In our research project, rather than one approach predominating, several different ones emerged. What's more, we found that often the approach in question is determined by the risk context. The damage that emerges also differs, which may be due to the level of integration of the supply chain.

 

What we see in our study is that risk measurement approaches and mitigation strategies are contingent on a number of factors:

 

 

 

  • corporate culture and managerial approach (also depending on the sector);
  • vendor willingness to collaborate and share information and processes;
  • sensitivity to actual, explicit costs alone vs. sensitivity to the cost of potential damage as well;
  • short-term vision vs. medium-term vision;
  • the complexity of the solution and the skills in the organization.

 

We also found that our Lab partners integrate supply risk management within the framework of their Enterprise Risk Management (ERM) system, in most cases.

 

A few companies use systems to support risk management equipped with a comprehensive dashboard, tracking internal and external sources of risk.
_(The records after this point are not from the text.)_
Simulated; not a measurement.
{"formula": "Tl3Dy2AcTe6", "space_group": "C2/m", "property": "effective masses", "method": {"name": "r²SCAN+rVV10 without spin–orbit coupling or phonons, as the bare bands' conductivity masses, averaged over each edge's carriers at 300 K", "program": "Our DFT code and BoltzTraP2 26.3.1", "known_error": "We have no test with 4f electrons in the core, and in our tests against HSE06 with spin–orbit coupling, r²SCAN's mean masses were 8% off for the electrons of 12 semiconductors and 13% off for the holes of nine, which were mostly too light."}, "notes": ["A carrier's mass is the harmonic mean over directions.", "The distance to the next band is the least at one k-point, among the states within 0.1 eV of the edge.", "Spin–orbit coupling on its heavy atoms can change the masses markedly.", "Real 4f levels, which are left out, can lie within the gap, and then take the place of a band edge.", "Coordinates of k are in the reciprocal axes of the conventional cell.", "The remaining notes are on the crystal's structure and ground state.", "Dy is calculated as trivalent, with its 4f electrons held in the core, so their moment and levels are left out. Its PAW file is pslibrary's, regenerated with an added f projector that was set by agreement with VASP.", "Without spin–orbit coupling, a narrow gap in r²SCAN+rVV10 of a compound of Sb, Te, Hg or Tl can be too wide as well as too narrow.", "With spin–orbit coupling a gap in r²SCAN+rVV10 is usually too narrow, so it needn't be nearer the real one than the gap without.", "The ground state's values with spin–orbit coupling are our DFT code's without it, plus the changes that VASP finds in r²SCAN, since our DFT code can't add it with our PAW files that hold 4f electrons in the core."], "caution": "The crystal's structure or ground state is in some doubt; see the notes after the results.", "structure": {"cell": {"a": 7.856, "b": 13.578, "c": 8.473, "beta": 107.97}, "sites": [["Tl", "2a", 0, 0, 0], ["Tl", "4g", 0, 0.3398, 0], ["Dy", "4h", 0, 0.1675, 0.5], ["Ac", "2d", 0, 0.5, 0.5], ["Te", "4i", 0.2186, 0, 0.7163], ["Te", "8j", 0.251, 0.3234, 0.7225]], "relaxed_in": "r²SCAN+rVV10", "starting_structure": "a calculated one from the Alexandria database"}, "values": {"electron_mass_mₑ": 0.62, "electron_masses_by_direction_mₑ": {"at 4° from a": 0.35, "along b": 0.68, "at 4° from the normal to the ab plane": 1.9}, "electron_density_of_states_mass_mₑ": 1.7, "effective_density_of_conduction_states_at_300_K_per_cm3": 5.7e+19, "conduction_bottom_at": "zone-boundary point k = (0.5, 0.5, −0.5)", "distance_to_the_next_conduction_band_eV": 0.04, "hole_mass_mₑ": 0.25, "hole_masses_by_direction_mₑ": {"at 6° from the normal to the ab plane": 0.19, "along b": 0.28, "at 6° from a": 0.29}, "hole_density_of_states_mass_mₑ": 0.24, "effective_density_of_valence_states_at_300_K_per_cm3": 2.9e+18, "valence_top_at": "zone-boundary point k = (0, 0, 0.5)", "distance_to_the_next_valence_band_eV": 0.88}, "ground_state": {"method": "r²SCAN+rVV10", "program": "our DFT code", "energy_above_hull_meV_per_atom": 18, "magnetic_order_without_4f_moments": "none"}, "notes_on_the_results": {"notes": ["The remaining notes are on the crystal's structure and ground state.", "The ground state's band edges weren't searched for again with spin–orbit coupling, so its gap with that may be too wide."]}, "run_times": {"this_property": ["Our DFT code, r²SCAN+rVV10 single point with band energies, 6 runs (12 atoms, 3×3×3 k-mesh): from 25 s (bands at 46 k-points) to 2.0 min (bands at 320 k-points) on 16 vCPUs, summing to 7.3 min.", "BoltzTraP2, band interpolation and Boltzmann transport (12 atoms, 4 bands, 750 irreducible k-points): 23 s on 4 vCPUs (Intel Xeon).", "Together these used 2.0 vCPU-hours."]}}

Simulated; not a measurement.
{"formula": "Co2AlGe2", "space_group": "P-3m1", "property": "electric field gradients and quadrupole couplings", "method": {"name": "r²SCAN", "program": "dft", "known_error": "In our tests on 74 crystals, 83 quadrupole couplings of various elements lay typically 10% from the measured ones, and within 25% four times in five, though small ones can be far off."}, "notes": ["The gradients are for atoms at rest. Vzz is the tensor's principal value of largest size. A coupling is the size of eQVzz/h, for the isotope's tabulated quadrupole moment Q (Stone, IAEA, INDC(NDS)-0833, 2021).", "The remaining notes are on the crystal's structure and ground state.", "r²SCAN puts the magnetic metals Cr, Fe and Co too low in energy beside many of their compounds, so one that has been made can seem unstable, most of all where that element is among its competing phases."], "caution": "Some of these results are doubtful; see the notes after them.", "structure": {"cell": {"a": 4.023, "c": 4.72}, "sites": [["Co", "2d", "1/3", "2/3", 0.1565], ["Al", "1a", 0, 0, 0], ["Ge", "2d", "1/3", "2/3", 0.6564]], "relaxed_in": "r²SCAN", "starting_structure": "a calculated one from the Alexandria database"}, "values": {"sites": {"Co": {"Vzz_1e21_V_per_m2": 1.26, "asymmetry": 0.0, "isotope": "59Co", "quadrupole_coupling_size_MHz": 12.8, "highest_NQR_line_MHz": 2.74}, "Al": {"Vzz_1e21_V_per_m2": 4.09, "asymmetry": 0.0, "Vzz_axis": "along c", "isotope": "27Al", "quadrupole_coupling_size_MHz": 14.5, "highest_NQR_line_MHz": 4.35}, "Ge": {"Vzz_1e21_V_per_m2": -11.2, "asymmetry": 0.0, "isotope": "73Ge", "quadrupole_coupling_size_MHz": 53.1, "highest_NQR_line_MHz": 8.85}}}, "ground_state": {"method": "r²SCAN", "program": "dft", "energy_above_hull_meV_per_atom": 81, "magnetic_order": "none"}, "notes_on_the_results": {"notes": ["By Löwdin's projections, Al's p orbital along the axis of Vzz holds 0.59 electrons, and the two across it 0.81 each on average. These counts move charge from anions to cations, so they compare only between sites with like neighbours, and to about 0.03 electron. In our tests such counts followed large changes of a gradient, but not always those of about 10%.", "At Co and Ge, a coarser mesh of k-points may change the gradient by up to a quarter, or by 0.04 × 10²¹ V/m² where it is small."]}, "run_times": {"this_property": ["r²SCAN single point with electric field gradients (5 atoms, 6,174 k-points): 9 s on 16 vCPUs (AMD EPYC).", "r²SCAN single point with electric field gradients (5 atoms, 3,402 k-points): 17 s on 4 vCPUs (AMD EPYC).", "r²SCAN single point (5 atoms, 1,617 k-points): 11 s on 4 vCPUs (AMD EPYC).", "Together these used 4.3 vCPU-minutes."]}}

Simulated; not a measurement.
{"formula": "P3TeO9", "space_group": "Cc", "property": "effective masses", "method": {"name": "r²SCAN without spin–orbit coupling or phonons, as the bare bands' conductivity masses, averaged over each edge's carriers at 300 K", "program": "The DFT code and BoltzTraP2 26.3.1"}, "notes": ["A carrier's mass is the harmonic mean over directions.", "The distance to the next band is the least at one k-point, among the states within 0.1 eV of the edge.", "A density-of-states mass is that of one band with both spins which would hold as many carriers.", "Spin–orbit coupling on its heavy atoms can change the masses markedly.", "The moments are held in their order, which a real crystal may have lost at 300 K. Another order, even of nearly the same energy, can halve or double a heavy mass.", "Coordinates of k are in the reciprocal axes of the conventional cell.", "The remaining notes are on the crystal's structure and ground state.", "r²SCAN can choose the wrong magnetic order, or give one to a crystal that really has none."], "caution": "Some of these results are doubtful; see the notes after them.", "structure": {"cell": {"a": 13.209, "b": 7.238, "c": 9.783, "beta": 129.43}, "sites": [["P", "4a", 0, 0.0518, 0], ["P", "4a", 0.0911, 0.378, 0.9348], ["P", "4a", 0.215, 0.1208, 0.843], ["Te", "4a", 0.3636, 0.2386, 0.6698], ["O", "4a", 0.0844, 0.1053, 0.6413], ["O", "4a", 0.1018, 0.2086, 0.0566], ["O", "4a", 0.1516, 0.457, 0.5488], ["O", "4a", 0.1936, 0.3016, 0.9082], ["O", "4a", 0.2224, 0.0478, 0.4373], ["O", "4a", 0.3299, 0.1529, 0.8472], ["O", "4a", 0.3933, 0.384, 0.5025], ["O", "4a", 0.4506, 0.4743, 0.8238], ["O", "4a", 0.4564, 0.1198, 0.2629]], "relaxed_in": "r²SCAN", "starting_structure": "a calculated one from the Alexandria database"}, "values": {"electron_mass_mₑ": 22, "electron_masses_by_direction_mₑ": {"along b": 17, "normal to the bc plane": 18, "along c": 39}, "electron_density_of_states_mass_mₑ": 13, "effective_density_of_conduction_states_at_300_K_per_cm3": 1.2e+21, "conduction_bottom_at": "zone-boundary point k = (1, 0, −0.5)", "distance_to_the_next_conduction_band_of_its_spin_eV": 0.0, "distance_to_the_conduction_bottom_of_the_other_spin_eV": 1.57, "hole_mass_mₑ": 26, "hole_masses_by_direction_mₑ": {"along b": 19, "at 13° from [101]": 24, "at 8° from [10−1]": 49}, "hole_density_of_states_mass_mₑ": 16, "effective_density_of_valence_states_at_300_K_per_cm3": 1.6e+21, "valence_top_at": "near k = (0.33, 0, −0.5)", "distance_to_the_next_valence_band_of_its_spin_eV": 0.0, "distance_to_the_valence_top_of_the_other_spin_eV": 1.56}, "ground_state": {"method": "r²SCAN", "program": "dft", "energy_above_hull_meV_per_atom": 69, "magnetic_order": "ferromagnetic", "kind_of_order_is_decided_in_this_method": false}, "notes_on_the_results": {"notes": ["Two bands of one spin meet at the conduction bottom, to within 5 meV.", "HSE06 puts the valence top near k = (0, 0.61, 0), so the holes' masses may differ from these.", "The remaining notes are on the crystal's structure and ground state.", "The magnetic order is undecided, since the lowest states are too close to rank with confidence.", "Where a spin is spread over several atoms, as here, the gap in r²SCAN was typically about half of HSE06's in our tests."], "on_the_method": {"known_error": "We have no test on magnets or on bands as narrow as its electrons' and holes', whose masses depend strongly on the functional, and whose real carriers often hop as small polarons."}}, "run_times": {"this_property": ["r²SCAN single point with band energies, 5 runs (26 atoms, 144 k-points, spin-polarised): from 36 s (bands at 2 k-points) to 4.1 min (bands at 320 k-points) on 16 vCPUs, summing to 8.8 min.", "BoltzTraP2, band interpolation and Boltzmann transport (26 atoms, 4 bands, 242 irreducible k-points): 3 s on 4 vCPUs (AMD EPYC).", "Together these used 2.4 vCPU-hours."]}}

In contrast, several other companies adopt a structured view, one that is limited to economic-financial risks, or they task external providers with risk monitoring.

 

Finally, when critical issues arise, only a few companies activate a risk mitigation process semi-automatically (e.g. blocking payments, blacklisting etc.). Leading the mitigation process in most cases is the Procurement Department, which draws up an action plan and shares it with other business functions.

 

To sum up, our research highlights how companies achieve different results depending on the sector where they do business and their sensitivity to various aspects of risk. So, we conclude that there doesn't seem to be a single model that is best, but rather one that may be better aligned with a given context.